March 31st, 2017  |  Published in Make food great again: Print, Uncategorized


Jollof rice with chicken. Photo: Margie Merritt.

By Margie Merritt

Accra restaurant, a small Ghanaian restaurant in the Bronx, opened ten years ago at this location after a series of other locations in the Bronx failed to work out. Owner Gina Tackie says once she found this place, a block from the 4 train, everything clicked, and the bustling 30-seat restaurant did well enough to enable them to open two other locations in Harlem and the Bronx.  The original space now acts a gathering spot for local West Africans to come and catch up or share announcements.  The front counter of the shop is full of copies of “African Abroad” newspapers and flyers for everything from concerts to upcoming funerals.

All of the employees at Accra are women. Cooks in colored head wraps quickly rush from the kitchen to the buffet line, carrying overflowing pans of Waakey (rice and beans), returning to dice yams and plantains on the front counters and prepare combinations of sauces to go atop the meats. Servers dish up food to patrons who stand in the buffet line and point to what they want; goat, chicken, beef. After they make their selections, the server grabs a fresh ball of steamed fufu, made of mashed cassava and plantains, and they carry their food over to the seating area on a colored plastic tray.

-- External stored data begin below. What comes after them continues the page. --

Neural-network predictions for possibly hypothetical materials (not calculations)

crystal; symmetry; theory; minimum lattice thermal conductivity [W/(m K)]
Tl6MoO12; R-3; ML-r²SCAN; 0.82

Learned estimates of DFT results for known or invented materials (not calculations):

ML-DFT-r2SCAN run on Y2HfTa2GeO12 [Cc], (010) surface finished: ionization potential (IP) = 7.12 eV
ML-DFT-r2SCAN run on RaGaH5 [Pmn21], (001) surface finished: ionization potential (IP) = 5.54 eV
ML-DFT-r2SCAN run on Ba₃LaIrO₆ [R-3c], (10-11) facet finished: ionization potential (IP) = 2.32 eV
ML-r²SCAN+U+rVV10 run on KAgAs3P3H4O18 [C2/c], (110) surface finished: ionization potential (IP) = 6.42 eV
ML-r²SCAN+rVV10 run on Ca₂ZrSe₄ [Cmmm], (201) facet finished: ionization potential (IP) = 5.36 eV
ML-r²SCAN+rVV10 run on NaCa₂I₅ [I4/mcm], (001) facet finished: ionization potential (IP) = 6.33 eV
ML-r²SCAN+U+rVV10 run on Na₃Dy₄AgCu₂₄O₃₂ [Im-3], (201) facet (remark: 4f levels left out) finished: ionization potential (IP) = 5.05 eV
ML-DFT-r2SCAN run on BeMg2S3 [Immm], (010) surface finished: ionization potential (IP) = 5.66 eV
ML-DFT-r2SCAN run on Cs2AgBiCl6 [Fm-3m], (111) surface finished: ionization potential (IP) = 5.58 eV
ML-DFT-r2SCAN run on burnt lime (CaO) [Fm-3m], (211) facet finished: ionization potential (IP) = 4.02 eV
ML-r²SCAN+rVV10 run on Sr₂SI₂ [P-3m1], (0001) facet finished: ionization potential (IP) = 6.87 eV
ML-DFT-r2SCAN run on Ba₂WMoO₈ [I-4], (100) facet finished: ionization potential (IP) = 7.00 eV
ML-r²SCAN+rVV10 run on Rb₂ZnSn₂Ge₅Se₁₂ [P-1], (1-12) facet finished: ionization potential (IP) = 4.99 eV
ML-r²SCAN+rVV10 run on AgAlS2 [Pna21], (010) surface finished: ionization potential (IP) = 6.33 eV
ML-r²SCAN+rVV10 run on CaBi2Se4 [Imma], (121) surface finished: ionization potential (IP) = 5.16 eV
ML-r²SCAN+rVV10 run on KCeTe2 [R-3m], (01-12) surface finished: ionization potential (IP) = 3.90 eV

compound, symmetry, functional, bulk modulus B_0 [GPa]
cubic Ba16Ga8TaN7O48, Fm-3m, ML-r²SCAN, 126
tetragonal Li3VS4, I-42m, ML-r2SCAN+rVV10, 33.7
Formula, Functional, Remark, n-type Schottky barrier [eV]
N-terminated diamond(001) with a Nb4N5 overlayer, ML-r2SCAN with HSE06 band edges, this method failed a lab check, 3.34
ZnO(0001) with a ZrZn overlayer, ML-r2SCAN with HSE06 band edges, this method failed a lab check, -0.69
O-terminated diamond(001) with a LaB6 overlayer, ML-r2SCAN with HSE06 band edges, this method failed a lab check, 3.27
InAlAs2(001) with an Er5Ga3 overlayer, ML-r2SCAN with HSE06 band edges, this method failed a lab check; 4f levels left out, 0.19
AlGaN2(10-10) with a MoB overlayer, ML-r2SCAN with HSE06 band edges, this method failed a lab check, 1.84
GaN(10-10) with a Pd overlayer, ML-r2SCAN with HSE06 band edges, this method failed a lab check, 1.59
InP(001) with a TaPd3 overlayer, ML-r2SCAN with HSE06 band edges, this method failed a lab check, 0.40
NiBi2 on 6H-SiC(0001), ML-r2SCAN with HSE06 band edges, this method failed a lab check, 1.11
AlN(000-1) with an YGa6 overlayer, ML-r2SCAN with HSE06 band edges, this method failed a lab check, 2.61
TiPt8 on GaAs(001), ML-r2SCAN with HSE06 band edges, this method failed a lab check, 0.67
diamond(110) with a Nb2Se3 overlayer, ML-r2SCAN with HSE06 band edges, this method failed a lab check, 3.79
β-Ga2O3(001) with an IrO2 overlayer, ML-r2SCAN with HSE06 band edges, this method failed a lab check, 1.72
{"compound": "TiZr₂GeO₈", "space_group": "I4̄, No. 82", "method": "ML-DD-r2SCANH with spin-orbit coupling", "predicted band gap [eV]": 5.56}
{"compound": "Zn₂Ca₁₂LiB₁₉O₄₃", "space_group": "P2₁, No. 4", "method": "an ML model of an optimally tuned hybrid", "predicted band gap [eV]": 8.23}
{"compound": "trizinc tellurate", "space_group": "R3̄, No. 148", "method": "ML-HSE06", "predicted band gap [eV]": 3.37}
{"compound": "CrAl₃K₃C₆N₁₄", "space_group": "P2₁, No. 4", "method": "ML-HSE06", "predicted band gap [eV]": 2.40}
{"compound": "Al₂Fe₂Bi₂O₉", "space_group": "Pbam, No. 55", "method": "ML-HSE06", "predicted band gap [eV]": 3.44}
{"compound": "ZrBi₂O₅", "space_group": "P2₁/c, No. 14", "method": "an ML model of an optimally tuned hybrid with spin-orbit coupling", "predicted band gap [eV]": 3.58}
{"compound": "Eu₂Li₆SrP₁₂", "space_group": "P3̄, No. 147", "method": "ML-HSE06", "predicted band gap [eV]": 0.46}
{"compound": "MgKF₅", "space_group": "P1̄, No. 2", "method": "ML-HSE06", "predicted band gap [eV]": 4.02}
{"compound": "HgNb₂K₆Te₉", "space_group": "I4̄3m, No. 217", "method": "ML-HSE06", "predicted band gap [eV]": 1.64}
{"compound": "Ca₅P₈", "space_group": "C2/m, No. 12", "method": "ML-GW (G0W0 from r2SCAN)", "predicted band gap [eV]": 2.17}
{"compound": "PaNiBa₂O₆", "space_group": "C2/m, No. 12", "method": "ML-HSE06", "predicted band gap [eV]": 2.06}
{"compound": "Fe₄I₃O₂F₄", "space_group": "Im3̄m, No. 229", "method": "ML-HSE06", "predicted band gap [eV]": 0.39}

Fufu, which is served with almost every dish here, resembles a large ball of dough.  Guests tear off pieces of it and use it to soak up their soup.

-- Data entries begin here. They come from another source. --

Q: What does ML-HSE06 give for S vacancy in Y2S3 (P-1) (remark: further charges may be stable)?
A: The (+1/0) CTL above the VBM is 2.7 eV.

Task: estimate the ML-r²SCAN result for crystalline NbZrN2 on top of Al2O3, with 7 interfacial O atoms per nm² (remark: a learned potential made the glass; this method failed a lab check).
Answer: eWF 5.2 eV

Q: What does ML-r²SCAN+rVV10 give for non-crystalline Si0.47Zr0.33Ti0.2O2 (remark: a learned potential made the glass)?
A: The mass density ρ_m is 3.5 g/cm3.

Q: What does ML-r²SCAN+rVV10 give for tetragonal ZnF2 (100) deposited on hexagonal MoSe2 (0001) (remark: this method failed a lab check)?
A: The work of separation per unit area is 0.3 J/m^2.

Q: What does ML-r²SCAN give for Mg2PdIrCd2 (Ibam, No. 72)?
A: The predicted energy gap is 0.0 eV.

Q: What does ML-r²SCANh give for Li12Np2UO15 (P-1, No. 2)?
A: The predicted energy gap is 2.9 eV.

Q: What does ML-r²SCAN give for PdAs2 in contact with Si (001)?
A: The interfacial energy γ is 0.7 J/m^2.

Q: What does ML-r²SCAN+rVV10 give for non-crystalline Mg0.6Lu0.23Al0.17O1.2 (remark: a learned potential made the glass)?
A: The formation energy is -3.2 eV/atom.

Approximate values from a learned model for real and hypothetical materials:

When a (001)-oriented surface of LaFeSb$_{2}$ [P4/nmm, #129] is calculated with ML-r2SCAN+rVV10, the surface energy is 1.00 J/m2.

We ran ML-r2SCAN+rVV10 on a (10$\bar{1}$)-oriented surface of TiMnSi$_{4}$ [P2, #3] and found that its surface energy is 2.08 J/m2.

When a (10$\bar{1}$1)-oriented surface of YNbSe$_{2}$ [P$\bar{3}$m1, #164] is calculated with ML-r2SCAN+rVV10, the surface energy is 0.96 J/m2.

We ran ML-DFT-r2SCAN on the (013) surface of BaPd2Sn [Pnma] and found that its surface energy is 0.75 J/m2.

# Machine-learning estimates (not first-principles results)

ML-r2SCAN gives Sc8Si8Tc5Ru15W4 (P4/mbm) a T_D of 475 K.
ML-r2SCAN gives tetragonal RhIn4 (I4_1/acd) a T_D of 200 K.
ML-r2SCAN gives triclinic Ni2PdS4 (P-1) a T_D of 350 K.
ML-r2SCAN gives monoclinic Zr3ZnIn (P2_1/m) a T_D of 265 K.
ML-r2SCAN predicts that Ni8In2As (P4/mmm) has a T_D of 387 K.
ML-r2SCAN predicts that tetragonal Zr5CoSb9 (P4/n) has a T_D of 305 K.
ML-r2SCAN gives AuSc5Se4 (I4/m) a T_D of 345 K.
ML-r2SCAN predicts that orthorhombic BaCu2Po2 (Pnma) has a T_D of 179 K.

In2ZnAg2S5 (Cm, No. 8), Al_Zn defect; ML-DD-RSH-CAM (remark: further charges may be stable); charge-state transition level (+1/0) referenced to the VBM 1.62 eV
NiAl(110)/scheelite-type BaWO4(001); ML-r2SCAN+rVV10 (remark: this method failed a lab check); work of separation (WoS) 0.60 J/m²
TiMg5O4 (Pnnm, No. 58), (010) facet, from the bulk band edges; ML-HSE06; ionization potential (IP) 2.82 eV
Cmc21 Si2N2O(110) on P-3m1 Pd3P2S8(0001); ML-r2SCAN+rVV10 (remark: this method failed a lab check); work of interfacial separation 0.29 J/m²
In2PdY (P4/mmm, No. 123); ML-r2SCAN; plasma energy 5.13 eV
germanium-arsenic-antimony-tellurium glass (41 at.% Ge, 6 at.% As, 15 at.% Sb and 38 at.% Te); ML-r2SCAN+rVV10 (remark: a learned potential made the glass); density ρ 5.57 g/cm3
germanium-tellurium-selenium-sulfur glass (48 at.% Ge, 20 at.% Te, 17 at.% Se and 15 at.% S); ML-r2SCAN (remark: a learned potential made the glass); static relative permittivity 22.8
TiS2 (R-3m, No. 166); ML-r2SCAN+rVV10; ε(0) 93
Learned estimates of DFT results (not calculations)

Crystal  Symmetry  System  Functional  Remark  Result
KSbS2  #13  -  ML-r2SCAN meta-GGA  -  K0 18.9 GPa
Pt3Pd2Cr  #164  -  ML-r2SCAN meta-GGA  -  G 74 GPa
Al4GeO8  #12  Cu interstitial  an ML model of the study of a defect (r2SCAN, against HSE06's band edges)  further charges may be stable  defect formation energy (DFE) with EF at the center of the band gap, under defect-favoring growth conditions 1.66 eV
Ta7BiO19  #182  -  ML-HSE06 hybrid DFT  -  optical permittivity ε_opt 4.97
non-crystalline 20.8La2O3–41.7TiO2–18.1Sc2O3–19.4ZrO2 (mol%)  -  -  ML-r2SCAN+rVV10  a learned potential made the glass  elastic modulus 110 GPa
AuPb2 on β-Ga2O3(010)  -  -  ML-r2SCAN meta-GGA  -  interfacial energy per unit area (γ_int) 1.49 J m-2
ZrMgTmLa2Sb  #107  -  ML-r2SCAN meta-GGA  -  G 28.8 GPa
Be4SiB6N6O6  P3m1  -  ML-HSE06 hybrid DFT  -  estimated Eg 5.96 eV
WC-type ZrTe(10-11)/tetragonal SnO(001) Schottky contact  -  -  ML-r2SCAN+rVV10 with HSE06 band edges  this method failed a lab check  barrier height ΦBn -0.23 eV
Re2TaHf  #225  -  ML-r2SCAN meta-GGA  -  G 124 GPa
YGaI in bilayer form  -  -  ML-r2SCAN+rVV10  this method failed a lab check  separation energy per unit area 0.236 J m-2
non-crystalline Si0.64Y0.23Sc0.13O1.108N0.475  -  -  an ML model of a learned potential  -  mass per unit volume 3.42 g/cm^3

During the lunch rush, three servers in brightly-colored shirts rotate between the kitchen and the counter, while one is designated to clear tables. At the entrance men stand around conversing in Twi, a Ghanaian dialect, while waiting to place their order. Many of them sit at tables alone, occasionally yelling over to one another in Twi. Ghanaian music battles with chattering news anchors on Euro News on one of the two flat-screen televisions, and colorful painted murals cover the walls. During the lunch rush men quickly head up the two stairs, set down their heaping plates of rice and beans or steaming bowls of soup to reserve a spot, and then run to the restroom to wash their hands before they eat. They eat rice and beans with a fork, but when it comes to the soup and fufu they dig in with their hands.

According to census data, the Bronx has large Italian, West Indian, and Hispanic populations in the city, but the number of people from Sub-Saharan Africa is growing, including almost 2,000 Ghanaians who have settled in the Bronx over the last five years. When Anthony Adjei first came to America from Ghana three years ago he came right to the Bronx, because his brother knew people who lived in the area.

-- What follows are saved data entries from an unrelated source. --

Surrogate-model predictions for real and hypothetical materials (not first-principles results):

When amorphous Ge36As7Se57 is calculated with ML-r²SCAN+rVV10 (remark: a learned potential made the glass), the formation energy per atom (E<sub>form</sub>) is -0.15 eV atom⁻¹.
When a-Sb<sub>0.08</sub>P<sub>0.06</sub>Te<sub>0.86</sub> is calculated with ML-r²SCAN+rVV10 (remark: a learned potential made the glass), the formation energy per atom (E<sub>form</sub>) is 0.12 eV atom⁻¹.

gold (001) deposited on sodium chloride (110) (rock salt type) by ML-r²SCAN+rVV10 (remark: this method failed a lab check) → work of separation 0.51 J/m²
amorphous Se₀.₆₃Si₀.₂₃Ge₀.₀₈Sb₀.₀₆ by ML-r²SCAN+rVV10 (remark: a learned potential made the glass) → formation energy -0.32 eV/atom
Nb₅Sn₃Zn (space group No. 193) by ML-r2SCAN → bulk modulus 159 GPa
P63/mmc Nb4AlC3(0001) on R-3m Ba3Nb2O8(0001) by ML-r²SCAN+rVV10 with HSE06 band edges (remark: this method failed a lab check) → electron barrier 0.98 eV
Mn (manganese) (space group No. 217), dilute Si impurity by ML-r2SCAN → heat of solution from its element -0.95 eV
BiInO₃ (bismuth indate) (space group No. 62) by ML-r2SCAN → electronic permittivity by r2SCAN 5.82
amorphous Ge62Zn15Te13Ga10 oxide by ML-r²SCAN+rVV10 (remark: a learned potential made the glass) → density 4.44 g/cm³
amorphous Ti₀.₅₆Zn₀.₃₁Sc₀.₁₃O₁.₆₂ by ML-r²SCAN+rVV10 (remark: a learned potential made the glass) → density 4.38 g/cm³
Sr₂NiWO₆ (strontium nickel tungstate) (space group No. 14), (10-1) face, from the bulk band edges by ML-HSE06 → ionization energy 7.19 eV
Al₄Fe₅Mn₇ (space group No. 160) by ML-PBEsol → energy of formation -0.16 eV/atom
amorphous zirconia with a WLa metal gate by ML-r2SCAN (remark: a learned potential made the glass) → unrelaxed work of separation 3.30 J/m²
CoGaMn (10-11) (space group No. 194) by an ML model of the study of adsorption in HSE06+D4 (starting from r²SCAN's structures) → adsorption energy of CO by HSE06+D4 -2.04 eV
Na₂Pd₂Se₄U (100) (space group No. 25) by ML-PBEsol → surface energy 0.40 J/m2
lead (001) deposited on sodium chloride (001) (rock salt type) by ML-r²SCAN+rVV10 (remark: this method failed a lab check) → work of separation 0.22 J/m²
As₂Cd₄K₃P₂Rb (space group No. 2) by ML-r²SCAN+rVV10 → energy of formation -0.49 eV/atom
amorphous Ca₀.₇₈Ti₀.₁₉Zr₀.₀₃Ox by ML-r²SCAN+rVV10 (remark: a learned potential made the glass) → Young's modulus 77 GPa
GdSnTe (space group P4/nmm) by ML-r²SCAN+rVV10 → shear modulus 34.4 GPa
LaCuSe2 (space group P21/c), Mg on Cu's site by ML-HSE06 (remark: further charges may be stable) → transition level above valence band (+1/0) 1.77 eV
As₄CdIn₄Te (11-20) (space group No. 160) by ML-r²SCAN+rVV10 → ionization energy 5.19 eV
BeCdS₄Zn₂ (space group No. 36), neutral sulfur vacancy (VS), in the sulfur-rich limit by ML-r2SCAN → defect formation energy 3.17 eV
platinum (111) (Fm-3m)/BaMg₂P₂ (0001) (P-3m1) junction, fit 2 by ML-r²SCAN+rVV10 (remark: this method failed a lab check) → work of separation 2.25 J/m²
Cu₂MgSSiTe₃ (space group No. 8), lithium-on-magnesium substitution (LiMg) by ML-HSE06 (remark: further charges may be stable) → transition level above valence band (0/-1) 0.06 eV
amorphous hafnium silicate with a crystalline MoAlC₂ metal gate by ML-r2SCAN (remark: a learned potential made the glass; this method failed a lab check) → effective work function 4.07 eV
BaAl2F8 (space group P-3m1) by ML-r2SCAN → hole mass 7.5 m_e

“I felt like I was back at home hearing them yell Twi on the streets,” recalls Adjei. “I was like, ‘Wait, am I back in Ghana?’” Adjei, 27, came to the United States alone three years ago with intentions to get his bachelor’s and master’s degree in engineering. A thin man who seems always to be smiling, he now has his own apartment not to far from Accra. “This was one of the first restaurants I found when I got here,” says Adjei. “It really reminds me of home. I can cook most of these things at home, but it’s something about the spices here.”

Gina Tackie says that Accra was the first Ghanaian restaurant to open in the area, and because of that she felt a great responsibility to make sure everything tasted authentic. “With the help of my husband and my mother-in-law we have really been able to bring the flavors of Ghana here,” she said. Dressed in a colorful garb, Tackie spends her time shuttling between the different locations, to make sure that everything is running smoothly.

“There are lots of African markets around here where we can get everything we need,” says server Maryam Sillah, 32, including most of the staples of Ghanaian cuisine; yams, plantains, okra, goat, and beef. The two most popular dishes are okra soup and rice and beans.  

Tackie gets a few ingredients sent from home. “We are using family recipes, so some spices I can’t get here,” says Tackie. “I have to get them shipped over from Ghana.”

While there are other Ghanaian restaurants in the area, the regulars at Accra say there’s something special about the food. “There are about three other Ghanaian places around here, but this is the only place I feel like is really Ghanaian made,” says Majeed Abdul, who came to the United States eight years ago from Ghana. “It’s the taste. They have the combination of spices,” says Abdul as he grabs another piece of fufu.

It could also be the cooks in the kitchen. The women cooking and working in the kitchen come from many different places in West Africa. They banter back in forth in many different languages, with the occasional “What are you saying? I don’t know that language.”  

Sillah came to the United States six years ago from Gambia and now works  six days a week at Accra. “I get here around 10 in the morning and they’ve already been in the back cooking the food for the day,” she says.  

Tackie and her husband try to help as many people in the community as they can. When new immigrants come to the restaurant she says she tells them “This is the land of opportunity, seek something new so you know why you came here.”